Include exercise in your daily routine

While you might not have time to include long workouts at the gym or be able to commit to training for an Ironman, at a minimum, aim for 30 minutes of activity per day. This can include taking a walk with a friend around the neighbourhood or going to spin class during your lunch hour. Sneak in physical activity throughout your day, too–choose to walk to the mall to buy that novel rather than just ordering it online, or commit to taking the stairs in the subway station instead of the escalator.

Schedule self-care time

You’d never skip an appointment in your calendar you’ve got with, say, your doctor, or bail on one of your kid’s games, right? Block off time in your calendar so that you have self-care time on a regular basis that is non-negotiable. Remember, too, that self-care can mean different things to people. It’s all about making time for something that you enjoy that rejuvenates and fulfills you. For some, that might mean taking a bubble bath, but for the next mom, it might be reading a few chapters of a novel or going for a coffee with a friend. It can also include brief breaks such as taking five minutes to meditate as you sit with your morning smoothie. Carve out those moments of me-time where you can.

Make time to socialize

Have friends over so you catch up as adults; you can invite other moms–who else will best understand where you’re coming from–but also make time for your friends who are at different life stages than you so you can talk about things other than kids. Look into book or wine clubs in your neighbourhood. If you can’t figure out when you could make time for a social life, incorporate it with other things in your schedule–plan for playing tennis once a week with your best friend so you get your workout done while also catching up, for example.

Enlist some help

You simply can’t do it all and although moms can find it hard to ask for help, the truth is that there will be times you can’t manage everything that’s being asked of you. Consider whether hiring help, whether that’s a housekeeper or tutor for your kids, makes sense for your schedule and financial situation. If you’re feeling spread too thin driving the kids to all of their activities, ask another parent if you can team up to share the task of getting them to and from rehearsals or practice. Has a green-thumb friend offered to help with your garden?
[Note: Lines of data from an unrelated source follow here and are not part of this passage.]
Mn3B3C (P63/mmc)

The starting structure is that of Al3BC3 (P63/mmc), with Al replaced by Mn, and the C on one of its sites replaced by B.

VASP relaxed the atoms and the lattice in PBE, with PBE PAW potentials (B, C, Mn_pv), a 520 eV cutoff, Gaussian smearing of 0.1 eV and 9×9×2 k-points along the computed cell's own vectors. The spins are collinear and spin–orbit coupling is left out, so no moment has an orbital part. An atom's moment is the part within a sphere round it, so the atoms' moments needn't add up to the cell's. In a test, such moments on V to Ni lay typically 0.2 to 0.4 μB from measured ordered moments. In a test, a search of spin orders like the one below ended with antiparallel spins for three in four known antiferromagnets, and with parallel ones for seven in eight ferromagnets.

Computing times, on virtual CPUs of a shared Intel Xeon server
Method | k-points | Work | Runs | Total CPU time
PBE (VASP) | 9×9×2 | 1 cell of 14 atoms, relaxed | 5 | 93 min
A total includes any relaxation, mostly from another method's geometry, and further runs for band edges, spin states, other properties or references, whose cells and meshes can differ.

A machine-learned potential finds that the relaxed structure, once disturbed, distorts and gains about 390 meV per atom or more. The PBE formation energy is against the pure elements, each relaxed by the same method, and has no fitted corrections. In a test on known compounds, such values lay typically 0.05 eV per atom from measured enthalpies, and over 0.18 in one case of ten.

The crystal is hexagonal, P63/mmc (No. 194), with a = 3.457 Å, c = 14.336 Å. These and the sites are of the conventional cell, and the computed one has 14 atoms.

Element | Site | Position | Spin moment in PBE (μB)
B | 2a | 0, 0, 0 | −0.02
B | 4e | 0, 0, 0.1101 | −0.13
C | 2c | 1/3, 2/3, 1/4 | −0.18
Mn | 2b | 0, 0, 1/4 | 1.81
Mn | 4f | 1/3, 2/3, 0.1192 | 1.88

Property | Method and value
Net spin moment of the 14-atom cell | PBE gives 10.37 μB
Formation energy | PBE gives 0.349 eV/atom
Volume | PBE gives 10.60 Å³ per atom

In PBE the state given has parallel spins, and no gap or one of under 0.1 eV. Its spins started with sizes of 4 μB on Mn. The crystal was first relaxed from a start with parallel spins, and two other patterns of signs were then tried at that geometry. The first state is the one given. The nearest other had antiparallel spins that cancel, and lay 15 meV per atom of Mn above it. An order that wasn't tried may lie lower. The relaxation kept the symmetry of the atoms and their starting spins. Any distortions of under 0.02 Å were then averaged out.

As the formation energy is positive, the crystal is unstable against its elements in this method.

Crystal record: Li4Mn5Sn3O16 (Cm)

The starting structure is Materials Project mp-771907.

Method
VASP relaxed the atoms and the lattice in PBE+U, with PBE PAW potentials (Li_sv, O, Mn_pv, Sn_d), a 520 eV cutoff, Gaussian smearing of 0.05 eV, U = 3.9 eV on Mn d and 4×4×2 k-points along the computed cell's own vectors. r2SCAN was run once at that geometry, with no U, from the same starting spins. The spins are collinear and spin–orbit coupling is left out, so no moment has an orbital part. An atom's moment is the part within a sphere round it, so the atoms' moments needn't add up to the cell's. In a test, such moments on V to Ni lay typically 0.2 to 0.4 μB from measured ordered moments. In a test, a search of spin orders like the one below ended with antiparallel spins for three in four known antiferromagnets, and with parallel ones for seven in eight ferromagnets.

Computing times, on virtual CPUs of a shared Intel Xeon server
Method | k-points | Work | Runs | Total CPU time
PBE+U (VASP) | 4×4×2 | 1 cell of 28 atoms, relaxed | 4 | 2.7 h
r2SCAN (VASP) | 4×4×2 | 1 cell of 28 atoms, fixed geometry | 1 | 74 min
A total includes any relaxation, mostly from another method's geometry, and further runs for band edges, spin states, other properties or references, whose cells and meshes can differ.

The PBE+U formation energy is against the pure elements, each relaxed by the same method but with no U on Mn. It includes the fitted corrections of Wang et al. (2021) that the Materials Project uses: −0.687 eV for each O and −1.668 eV for each Mn. In a test on known compounds, such values lay typically 0.05 eV per atom from measured enthalpies, and over 0.18 in one case of ten. It doesn't show whether the crystal is stable against other compounds.

Structure
The crystal is monoclinic (Cm). Its 28-atom cell in extended XYZ format, in Å:
28
Lattice="5.264 -3.0531 0.0236 5.264 3.0531 0.0236 -0.0661 0 9.927" pbc="T T T"
Li 3.41 0 1.221
Li 0.177 0 0.051
Li 0.106 0 4.946
Li 6.895 0 6.083
O 4.491 -1.609 3.957
O 5.028 0 6.602
O 3.32 0 8.927
O 0.026 0 6.754
O 0.087 0 1.864
O 4.491 1.609 3.957
O 2.571 -1.351 6.634
O 2.571 1.351 6.634
O 8.848 0 9.035
O 1.656 0 3.849
O 7.706 -1.408 1.726
O 7.706 1.408 1.726
O 6.874 0 3.923
O 6.092 -1.649 8.891
O 5.41 0 1.763
O 6.092 1.649 8.891
Mn 3.447 0 4.99
Mn 1.694 0 7.772
Mn 6.961 0 0.109
Mn 6.119 -1.505 2.853
Mn 6.119 1.505 2.853
Sn 4.29 -1.513 7.811
Sn 4.29 1.513 7.811
Sn 8.724 0 2.872

Spin moments in μB, in the same order of atoms:
PBE+U: 0.00 0.00 0.00 0.00 −0.03 0.02 −0.05 −0.04 −0.10 −0.03 −0.04 −0.04 0.02 −0.14 −0.03 −0.03 −0.11 −0.04 −0.10 −0.04 4.53 3.34 4.56 3.39 3.39 0.02 0.02 0.04
r2SCAN: 0.00 0.00 0.00 0.00 0.02 0.03 −0.02 −0.02 −0.05 0.02 0.01 0.01 0.04 −0.06 0.02 0.02 −0.05 −0.01 0.00 −0.01 4.39 3.16 4.43 3.18 3.18 0.03 0.03 0.04

Results
Property | Method and value
Net spin moment of the 28-atom cell | PBE+U gives 19.00 μB, r2SCAN gives 19.00 μB
Formation energy | PBE+U gives −2.075 eV/atom
Volume | PBE+U gives 11.40 Å³ per atom

In PBE+U the state given has parallel spins, and a gap at the computed k-points. Its spins started with sizes of 5 μB on Mn. The crystal was first relaxed from a start with parallel spins, and two other patterns of signs were then tried at that geometry. The first state is the one given. The nearest other had antiparallel spins that don't cancel, with a net moment of 7.00 μB for this cell, and lay 54 meV per atom of Mn above it. An order that wasn't tried may lie lower. The relaxation kept the symmetry of the atoms and their starting spins. Any distortions of under 0.02 Å were then averaged out.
Tetragonal Pb2RuNbO6 from first principles

Pb2RuNbO6 was modelled from Sr2RuNbO6 (I4/m; itself made from SrRuO3 by substitution) by replacing Sr by Pb.

PBE: plane-wave DFT (Quantum ESPRESSO), gave the structure
MACE-MPA-0: machine-learned potential, relaxed for itself
LDA: all-electron DFT (FLEUR), at the PBE geometry

Computing times, on virtual CPUs of a shared server
Method | k-points | One run
PBE (Quantum ESPRESSO) | 8×8×8 | 3 min on 8 CPUs
LDA (FLEUR) | 8×8×8 | not given
r2SCAN (VASP) | 8×8×8 | not given
MACE-MPA-0 | n/a | under 1 s on 1 CPU
One run is the wall time to compute the 10-atom cell from scratch, at fixed geometry with those k-points, plus any analysis of its bands, orbitals and charges, which differs between methods.

The density of states is a broadened average over interpolated bands, and can be 20% or more from the value at the Fermi level itself. PBE often misses the gap of magnetic compounds like this one. The spins were started parallel, and another order may lie lower.

data_Pb2RuNbO6
_symmetry_space_group_name_H-M 'I4/m'
_symmetry_Int_Tables_number 87
_cell_length_a 5.68
_cell_length_b 5.68
_cell_length_c 8.086
_cell_angle_alpha 90
_cell_angle_beta 90
_cell_angle_gamma 90
loop_
_atom_site_label
_atom_site_fract_x
_atom_site_fract_y
_atom_site_fract_z
O1 0.2781 0.2183 0
O2 0 0 0.2482
Pb1 0 0.5 0.25
Nb1 0 0 0
Ru1 0 0 0.5

Formation energy (eV/atom): PBE gives −1.570, MACE-MPA-0 gives −1.689
Spin moment per atom (μB): PBE gives 0.10, LDA gives 0.05
Volume per atom (Å³): PBE gives 13.04, MACE-MPA-0 gives 13.34
Density of states at E_F (states/eV per atom): PBE gives 0.34, LDA gives 0.47

It has no band gap in PBE, and the states at the Fermi level are mainly Ru d and O p.

At 0 K, MACE-MPA-0 finds it unstable, with imaginary vibration at the zone centre (down to 51i cm⁻¹).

Computed properties of LiCdGa2 (P2/m)

The starting structure is that of LiSn (P2/m), with Sn replaced by Ga and half of the Li replaced by Cd in one ordered arrangement.

The geometry is from r2SCAN (VASP, 520 eV cutoff) under symmetry constraints. Values from the machine-learned potential MACE-MPA-0 follow a separate relaxation.

Computing times, on virtual CPUs of a shared server
Method | k-points | One run
r2SCAN (VASP) | 6×5×4 | not given
r2SCAN (GPAW) | 6×5×4 | 1.9 min on 6 CPUs
SCAN (GPAW) | 6×5×4 | 2.6 min on 8 CPUs
MACE-MPA-0 | n/a | under 1 s on 1 CPU
One run is the wall time to compute the 12-atom cell from scratch, at fixed geometry with those k-points, plus any analysis of its bands, orbitals and charges, which differs between methods.

The density of states is a broadened average over interpolated bands, and can be 20% or more from the value at the Fermi level itself.

The crystal is monoclinic (P2/m). Its primitive cell in extended XYZ format, in Å:
12
Lattice="4.9305 0 0.1328 0 5.8513 0 -1.8066 0 7.3261" pbc="T T T"
Li 2.288 0 4.978
Li 2.465 0 0.066
Li 0.836 0 2.481
Ga 3.328 4.511 2.558
Ga -0.204 4.511 4.901
Ga 0 4.53 0
Ga 3.328 1.34 2.558
Ga -0.204 1.34 4.901
Ga 0 1.321 0
Cd 2.332 2.926 4.976
Cd 2.465 2.926 0.066
Cd 0.791 2.926 2.483

Method | Formation energy (eV/atom) | Volume per atom (Å³) | Bulk modulus (GPa) | Density of states within 0.4 eV of E_F (states/eV per atom)
r2SCAN | −0.108 | 17.73 | n/a | 0.31
MACE-MPA-0 | −0.135 | 18.50 | 37 | n/a

It has no band gap in r2SCAN, and the states at the Fermi level are mainly Ga p and Ga s.

At 0 K, MACE-MPA-0 finds no imaginary vibration in a supercell of 48 atoms.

Monoclinic Ir2Co8NiRh from first principles

This crystal was modelled from IrCo4Ni (C2; itself made from Co by substitution) by replacing 50% of the Ni by Pt in an ordered pattern, then replacing Pt by Rh.

PBEsol: plane-wave DFT (VASP), gave the structure
PET-OMat-S: machine-learned potential, relaxed for itself
r2SCAN: meta-GGA DFT (VASP), at the PBEsol geometry

Computing times, on virtual CPUs of a shared Intel Xeon server
Method | k-points | One run
PBEsol (VASP) | 7×6×6 | not given
r2SCAN (VASP) | 7×6×6 | not given
MS-B86bl (VASP) | 7×6×6 | not given
PET-OMat-S | n/a | under 1 s on 1 CPU
PBEsol+DMFT (w2dynamics) | 8×6×6 | 17 min on 16 CPUs
One run is the wall time to compute the 12-atom cell from scratch, at fixed geometry with those k-points, plus any analysis of its bands, orbitals and charges, which differs between methods. DMFT's k-points and times are for primitive cells, which can have fewer atoms, and one run covers its bands and all the iterations of its loop.

The density of states is a broadened average over interpolated bands, and can be 20% or more from the value at the Fermi level itself. The spins were started parallel, and another order may lie lower.

The crystal is monoclinic (C2). Its primitive cell in extended XYZ format, in Å:
12
Lattice="-4.3829 0 -0.0003 0.7308 -3.7886 4.1157 0.7308 3.7886 4.1157" pbc="T T T"
Co -1.461 2.504 4.116
Co 0.731 -1.24 4.116
Co -2.218 1.298 6.153
Co -0.704 1.298 2.079
Co -2.934 -0.029 2.078
Co 0.012 -0.029 6.153
Co -2.189 -1.268 6.192
Co -0.733 -1.268 2.039
Rh -1.461 -2.525 4.116
Ni 0.731 1.261 4.116
Ir 0.731 3.756 4.116
Ir -1.461 0.032 4.116

At 0 K, PET-OMat-S finds no imaginary vibration in a supercell of 24 atoms. In PBEsol it is unstable against its elements.

Property | PBEsol | PET-OMat-S | r2SCAN
Formation energy (eV/atom) | 0.048 | 0.040 | n/a
Spin moment per atom (μB) | 1.14 | n/a | 1.45
Volume per atom (Å³) | 11.39 | 11.91 | n/a
Bulk modulus (GPa) | n/a | 160 | n/a
Density of states within 0.4 eV of E_F (states/eV per atom) | 1.39 | n/a | 0.96

It has no band gap in PBEsol, and the states at the Fermi level are mainly Co d. Dynamical mean-field theory (PBEsol+DMFT in w2dynamics; U = 7.3 eV and J = 0.88 eV on Co d; U = 8.5 eV and J = 0.93 eV on Ni d; U = 4.5 eV and J = 0.67 eV on Rh d) describes the paramagnet at 600 K. Such results depend on U and J. The paramagnet is a Fermi liquid. It has a mass enhancement of 1.9 and unscreened d moments of up to 0.8 μB.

Computed properties of Zr4I4BrCl3 (P1)

This crystal was built from ZrICl (C2/m) by rearranging the Cl and I atoms into a pattern of space group Cm, then replacing 25% of the Cl by Br in an ordered pattern.

We optimised the atoms and lattice with plane-wave r2SCAN+D3(BJ). For comparison we relaxed it with the hybrid HSE06+D3(BJ) and rVV10.

Computing times, on virtual CPUs of a shared AMD EPYC server
Method | k-points | One run
r2SCAN+D3(BJ) | 4×4×3 | 2.7 min on 1 CPU
rVV10 | 4×4×3 | 82 s on 1 CPU
r2SCAN+D3(BJ)-ATM | 4×4×3 | 1.7 min on 1 CPU
HSE06+D3(BJ) | 2×2×2 | 77 s on 1 CPU
One run is the wall time to compute the 12-atom cell from scratch, at fixed geometry with those k-points, plus any analysis of its bands, orbitals and charges, which differs between methods. Semilocal runs correct the energies, forces and stresses of HSE06+D3(BJ) for a coarse k-mesh, and a single run's time leaves them out.

Spin-orbit coupling is left out of the properties listed below, though the crystal holds I. The formation energy's elemental references include the Br2 molecule and the I2 molecule. HSE06+D3(BJ): In tests on layered crystals, this functional made a layer's own lattice about 1% too small, and put the layers about 3% too close. The HSE06+D3(BJ) k-mesh is coarse, which can put its gap about 0.05 eV off.

Property | Method and value
Band gap (eV) | r2SCAN+D3(BJ) gives 0.40, HSE06+D3(BJ) gives 0.75, rVV10 gives 0.30
Formation energy (eV/atom) | r2SCAN+D3(BJ) gives −1.567, HSE06+D3(BJ) gives −1.559, rVV10 gives −1.453
Volume per atom (Å³) | r2SCAN+D3(BJ) gives 28.81, HSE06+D3(BJ) gives 26.77, rVV10 gives 29.21
Bulk modulus (GPa) | r2SCAN+D3(BJ) gives 25, rVV10 gives 27

In r2SCAN+D3(BJ) the gap is indirect; the valence edge is mainly Zr d; the conduction edge is mainly Zr d.

At 0 K, rVV10 finds no imaginary vibration at the zone centre.

The crystal is triclinic (P1). Its primitive cell in extended XYZ format, in Å:
12
Lattice="-0.0003 7.1632 -0.0001 -1.08 -3.5815 6.4236 7.4109 -1.7908 0.6025" pbc="T T T"
Br 1.241 -3.582 5.98
Cl 1.444 0 6.003
Cl 4.867 3.582 4.356
Cl 4.885 0 4.365
I 5.407 1.789 1.099
I 5.406 5.375 1.099
I 1.045 1.792 2.602
I 1.044 5.371 2.602
Zr 3.335 3.582 2.259
Zr 3.335 0 2.274
Zr 2.988 1.783 4.759
Zr 2.988 -1.783 4.759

Magnetic moments of PrLaNi2Ge4 (Immm)

The starting structure is that of TmLaIr2Ge4 (Immm), with Tm replaced by Pr, and Ir replaced by Ni.

Method
VASP relaxed the atoms and the lattice in PBE, with PBE PAW potentials (Ni_pv, Ge_d, La, Pr_3), a 520 eV cutoff, Gaussian smearing of 0.1 eV and 6×6×6 k-points along the computed cell's own vectors. The spins are collinear and spin–orbit coupling is left out, so no moment has an orbital part. An atom's moment is the part within a sphere round it, so the atoms' moments needn't add up to the cell's.

Computing times, on virtual CPUs of a shared Intel Xeon server
Method | k-points | Work | Runs | Total CPU time
PBE (VASP) | 6×6×6 | 1 cell of 16 atoms, relaxed | 5 | 13 h
A total includes any relaxation, mostly from another method's geometry, and further runs for band edges, spin states, other properties or references, whose cells and meshes can differ.

The 4f electrons of Pr are frozen in the core, as in Pr³⁺, so no computed moment includes theirs. By Hund's rules the free ion has 3.2 μB, from spin and orbit together, and a crystal's field can lower that. The PBE formation energy is against the pure elements, each relaxed by the same method, and has no fitted corrections. In a test on known compounds, such values lay typically 0.05 eV per atom from measured enthalpies, and over 0.18 in one case of ten. It doesn't show whether the crystal is stable against other compounds.

Results
Property | Method and value
Net spin moment of the 16-atom cell, without the 4f electrons of Pr | PBE gives 0.00 μB
Formation energy | PBE gives −0.703 eV/atom
Volume | PBE gives 19.29 Å³ per atom

In PBE the state given has no atom with a moment of 0.1 μB or more, and no gap or one of under 0.1 eV. Its spins started with sizes of 1.5 μB on Ni. The crystal was first relaxed from a start with parallel spins, and two other patterns of signs were then tried at that geometry. Both ended with much the same moments as the first. An order that wasn't tried may lie lower. The relaxation kept the symmetry of the atoms and their starting spins. Any distortions of under 0.02 Å were then averaged out.

Structure
The crystal is orthorhombic, Immm (No. 71), with a = 4.314 Å, b = 8.714 Å, c = 16.415 Å. These and the sites are of the conventional cell, and the computed one has 16 atoms.

Element | Site | Position | Spin moment in PBE, without the 4f electrons of Pr (μB)
Ni | 8l | 0, 0.2514, 0.3506 | 0.00
Ge | 8l | 0, 0.1560, 0.1930 | 0.00
Ge | 4j | 1/2, 0, 0.0820 | 0.00
Ge | 4i | 0, 0, 0.4232 | 0.00
La | 4g | 0, 0.2561, 0 | 0.00
Pr | 4j | 0, 1/2, 0.2058 | 0.00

Computed properties of W2RhAg (P4/mmm)

W2RhAg was built from W2RuNi (P4/mmm) by replacing Ni by Ag, then replacing Ru by Rh.

How was it computed?
We optimised the atoms and lattice with plane-wave r2SCAN in VASP, keeping the symmetry. We then ran the hybrid HSE06 (VASP) and RPA@r2SCAN (VASP) on the result. For comparison we relaxed it with PBEsol (Quantum ESPRESSO).

Computing times, on virtual CPUs of a shared Intel Xeon server
Method | k-points | One run
r2SCAN (VASP) | 9×9×9 | not given
r2SCAN (GPAW) | 9×9×9 | 3 min on 2 CPUs
PBEsol (Quantum ESPRESSO) | 9×9×9 | not given
v2-sregTM (VASP) | 9×9×9 | not given
HSE06 (VASP) | 8×8×8 | not given
HSEsol (VASP) | 8×8×8 | not given
RPA@r2SCAN (VASP) | n/a | not given
PBEsol+DMFT (w2dynamics) | 16×16×14 | not given
One run is the wall time to compute the 4-atom cell from scratch, at fixed geometry with those k-points, plus any analysis of its bands, orbitals and charges, which differs between methods. HSE06 (VASP) takes its exact exchange from every second k-point along each axis. HSEsol (VASP) takes its exact exchange from every second k-point along each axis. The RPA's time for a cell covers about twenty starts of its program, on the primitive cell and several k-meshes, which count as one run. DMFT's k-points and times are for primitive cells, which can have fewer atoms, and one run covers its bands and all the iterations of its loop.

A machine-learned potential finds that this structure, once disturbed, distorts and gains at least 18 meV per atom. The RPA's numerical error is about 5 meV per atom in a crystal with a clear gap and 15 in one without, or at times three times that, so it doesn't resolve smaller differences. HSE06 tends to make a metal's bands too wide and its moments too large, so a GGA is often nearer to measurement. The density of states is a broadened average over interpolated bands, and can be 20% or more from the value at the Fermi level itself.

Where are the atoms?
{"space_group": "P4/mmm (No. 123)", "abc_angstrom": [3.849, 3.849, 4.153], "angles": [90, 90, 90], "sites": [["Ag", "1a", 0, 0, 0], ["Rh", "1c", 0.5, 0.5, 0], ["W", "2e", 0, 0.5, 0.5]]}

What does the calculation predict?
Property | r2SCAN | HSE06 | PBEsol | RPA@r2SCAN
Formation energy (eV/atom) | 0.422 | n/a | 0.340 | 0.414
Volume per atom (Å³) | 15.38 | n/a | 15.09 | n/a
Density of states within 0.4 eV of E_F (states/eV per atom) | 0.80 | 0.63 | 0.83 | n/a

It has no band gap in r2SCAN, and the states at the Fermi level are mainly W d and Rh d. It has none in HSE06 or HSEsol either. Dynamical mean-field theory (PBEsol+DMFT in w2dynamics; U = 4.5 eV and J = 0.67 eV on Rh d) describes the paramagnet at 600 K. Such results depend on U and J. The paramagnet is a Fermi liquid. It has a mass enhancement of 1.1 and no large unscreened d moment.

What is known of its stability?
At 0 K, the machine-learned potential PET-MAD-S 1.6 finds it unstable, with imaginary vibration in a supercell of 32 atoms (down to 74i cm⁻¹). In r2SCAN it is unstable against its elements.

Crystal record: CoAuBi4 (C2/m)

The starting structure is that of Bi2Pd (I4/mmm), with Pd replaced by equal parts of Co and Au in one ordered arrangement.

Structure relaxed by rev-vdW-DF2 in the program VASP.

Computing times, on virtual CPUs of a shared server
Method | k-points | One run
rev-vdW-DF2 (VASP) | 11×6×11 | 2.2 min on 12 CPUs
One run is the wall time to compute the 6-atom cell from scratch, at fixed geometry with those k-points, plus any analysis of its bands, orbitals and charges, which differs between methods.

A machine-learned potential finds that this structure, once disturbed, distorts and gains at least 64 meV per atom. The density of states is a broadened average over interpolated bands, and can be 20% or more from the value at the Fermi level itself. The properties listed below are for a state with no moment on Co.

Monoclinic, C2/m (No. 12), with a = 13.099 Å, b = 3.346 Å, c = 7.105 Å, β = 105.6°
Co 2c (0, 0, 1/2)
Au 2a (0, 0, 0)
Bi 4i (0.6338, 0, 0.339), 4i (0.3661, 0, 0.208)

In rev-vdW-DF2 it is unstable against its elements.

Formation energy (eV/atom): rev-vdW-DF2 gives 0.148
Volume per atom (Å³): rev-vdW-DF2 gives 25.00
Density of states at E_F (states/eV per atom): rev-vdW-DF2 gives 0.61

It has no band gap in rev-vdW-DF2, and the states at the Fermi level are mainly Co d and Bi p. Local-orbital vdW-DF2 in the program SIESTA disagrees on the volume per atom, giving 29.65 Å³.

Hexagonal FeCd from first principles

FeCd was modelled from FeSn (P6/mmm) by replacing Sn by Cd.

Structure relaxed by PBE in the program VASP. Also run on that structure: SCAN (VASP). Relaxed separately: the machine-learned potential SevenNet-0.

Computing times, on virtual CPUs of a shared server
Method | k-points | One run
PBE (VASP) | 7×7×3 | 1.9 min on 4 CPUs
SCAN (VASP) | 7×7×3 | 7.9 min on 6 CPUs
SevenNet-0 | n/a | under 1 s on 1 CPU
One run is the wall time to compute the 12-atom cell from scratch, at fixed geometry with those k-points, plus any analysis of its bands, orbitals and charges, which differs between methods.

A machine-learned potential finds that this structure, once disturbed, distorts and gains at least 25 meV per atom. The density of states is a broadened average over interpolated bands, and can be 20% or more from the value at the Fermi level itself. Bulk FeCd was computed with one antiparallel order, which can lower its symmetry. At its relaxed geometry under PBE, the parallel order ends about 35 meV per magnetic atom lower, so the moment, gap and stability given are not the ground state's.

Method | Formation energy (eV/atom) | Volume per atom (Å³) | Bulk modulus (GPa) | Density of states within 0.4 eV of E_F (states/eV per atom)
PBE | 0.396 | 18.74 | n/a | 1.19
SevenNet-0 | 0.372 | 18.75 | 48 | n/a
SCAN | n/a | n/a | n/a | 0.95

It has no band gap in PBE, and the states at the Fermi level are mainly Fe d.

At 0 K, SevenNet-0 finds it unstable, with imaginary vibration at the zone centre (down to 55i cm⁻¹). In PBE it is unstable against its elements.

data_FeCd
_symmetry_space_group_name_H-M 'P6/mmm'
_symmetry_Int_Tables_number 191
_cell_length_a 5.249
_cell_length_b 5.249
_cell_length_c 4.712
_cell_angle_alpha 90
_cell_angle_beta 90
_cell_angle_gamma 120
loop_
_atom_site_label
_atom_site_fract_x
_atom_site_fract_y
_atom_site_fract_z
Fe1 0 0.5 0
Cd1 0 0 0
Cd2 0.3333 0.6667 0.5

Computed properties of Ni3Pd2In5 (C2/m)

This crystal was modelled from PdIn (Pm-3m) by relaxing it anew from a structure of space group C2/m, then replacing 60% of the Pd by Ni in an ordered pattern.

How was it computed?
r2SCAN: meta-GGA DFT (our DFT code), gave the structure
HSE06: hybrid DFT (our DFT code), relaxed for itself
PBEsol: plane-wave DFT (our DFT code), relaxed for itself

Computing times, on virtual CPUs of a shared AMD EPYC server
Method | k-points | One run
r2SCAN (our DFT code) | 8×8×5 | 2.9 min on 1 CPU
r2SCAN (VASP) | 8×8×5 | not given
PBEsol (our DFT code) | 8×8×5 | 2 min on 1 CPU
r2SCAN+rVV10 (our DFT code) | 8×8×5 | 63 s on 2 CPUs
HSE06 (our DFT code) | 8×8×5 | 1.7 min on 12 CPUs
HSE03 (our DFT code) | 8×8×5 | 73 s on 12 CPUs
PBEsol+DMFT (w2dynamics) | 8×8×8 | not given
One run is the wall time to compute the 10-atom cell from scratch, at fixed geometry with those k-points, plus any analysis of its bands, orbitals and charges, which differs between methods. DMFT's k-points and times are for primitive cells, which can have fewer atoms, and one run covers its bands and all the iterations of its loop.

The properties listed below are for a state with no moment on Ni. HSE06 tends to make a metal's bands too wide and its moments too large, so a GGA is often nearer to measurement. The density of states is a broadened average over interpolated bands, and can be 20% or more from the value at the Fermi level itself.

Where are the atoms?
The crystal is monoclinic (C2/m). Its primitive cell in POSCAR format:
Ni3Pd2In5
1.0
6.321 -2.179 -0.1156
6.321 2.179 -0.1156
-3.9869 0 6.2444
Ni Pd In
3 2 5
Direct
0 0 0
0.2538 0.2538 0.2675
0.7462 0.7462 0.7325
0.1145 0.1145 0.4481
0.8855 0.8855 0.5519
0.5 0.5 0.5
0.152 0.152 0.8561
0.848 0.848 0.1439
0.3756 0.3756 0.773
0.6244 0.6244 0.227

What does the calculation predict?
Property | r2SCAN | HSE06 | PBEsol
Formation energy (eV/atom) | −0.315 | −0.385 | −0.305
Volume per atom (Å³) | 17.00 | 17.03 | 16.70
Bulk modulus (GPa) | n/a | n/a | 126
Density of states within 0.4 eV of E_F (states/eV per atom) | 0.43 | 0.34 | 0.46
Shear modulus (GPa) | n/a | n/a | 49
Debye temperature from elasticity (K) | n/a | n/a | 294

It has no band gap in r2SCAN. It has none in HSE06 or HSE03 either. Dynamical mean-field theory (PBEsol+DMFT in w2dynamics; U = 8.5 eV and J = 0.93 eV on Ni d) describes the paramagnet at 600 K. Such results depend on U and J. The paramagnet is a Fermi liquid. It has a mass enhancement of 1.3 and no large unscreened d moment.

What is known of its stability?
At 0 K, PBEsol finds no imaginary vibration at the zone centre. Its r2SCAN energy of mixing from PdIn and NiIn in the C2/m structure is +16 meV/atom.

Take them up on their offer. Also, while you’re learning to ask for help, learn how to say no. You might feel like you have to say yes to whatever’s asked of you (especially if you have a people-pleaser personality), but if you can barely manage handling your workload now, you simply cannot agree to take on more responsibilities. So, decline heading up that new committee at the office and turn down that volunteer position for this season. You’ll feel instantly less stressed once you realize you don’t have to add these roles to your plate.

Develop an attitude of gratitude

It’s easy to get caught up in how busy you are every day. It often seems like everything seems to snowball from the moment you wake up until you crash at night, and then you get up the next day and do it all over again. This makes working on being grateful for the simple things in life so important for moms. Keeping a gratitude journal can encourage you to make time to consider what things you are grateful for and this will change your perspective as you approach each day.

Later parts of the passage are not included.